Written by: Karen Lo

lunch lady

2 Comments

Renee F. October 26, 2019
I make my own extract by infusing Canton ginger liqueur with a few green cardamon and vanilla pods in an old airline size Canton bottle. I haven’t got to the end of the bottle since 2007/8 because I keep dropping in more Canton and vanilla. The old soused vanilla gets removed after a few years and used in whatever calls to me...
 
judy October 23, 2019
I would never have thought of rinsing out my vanilla bottles as she suggests. Great Idea. I have tried all kinds of vanilla, and have settled primarily on Nielson-Massey Madagascar vanilla as my go to. I buy it in 32oz bottles. Takes me about a year to use up. I have strayed some to beans and paste. I do like the paste. I also have a Mexican origin vanilla in the back of my pantry. about 2 years ago the price shot up. I went on a jag, when I noticed this and bought several bottles and the cheaper rate of about $39 per bottle. then is shot up (sick vanilla beans and shortages). I bought about 8 bottles at $79 and have been hoarding them, though I have given some away. I have never been a fan of Watkins, though I used it growing up and well into early adult hood as that was all I knew.
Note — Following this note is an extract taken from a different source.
a NbPd2Pt(102) slab in Pmmn was studied in DFT-r2SCAN, where its work function equals 4.7 eV.

Within DFT-r2SCAN, the (10-11) surface of Rh3BSb in P63/mmc is found to have a work function of 4.5 eV.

When I began to branch out, I found that there were many other versions that were much more palatable for me. I don't care for artificial and will not use white, as I think it gives an off flavor. Taste is so much a personal preference. So, if I ever do make frosting ---whichis rare, as I do not care for them, they are tinged and never completely white-- but they are delicious. Articles like this are fun to read. Thank you.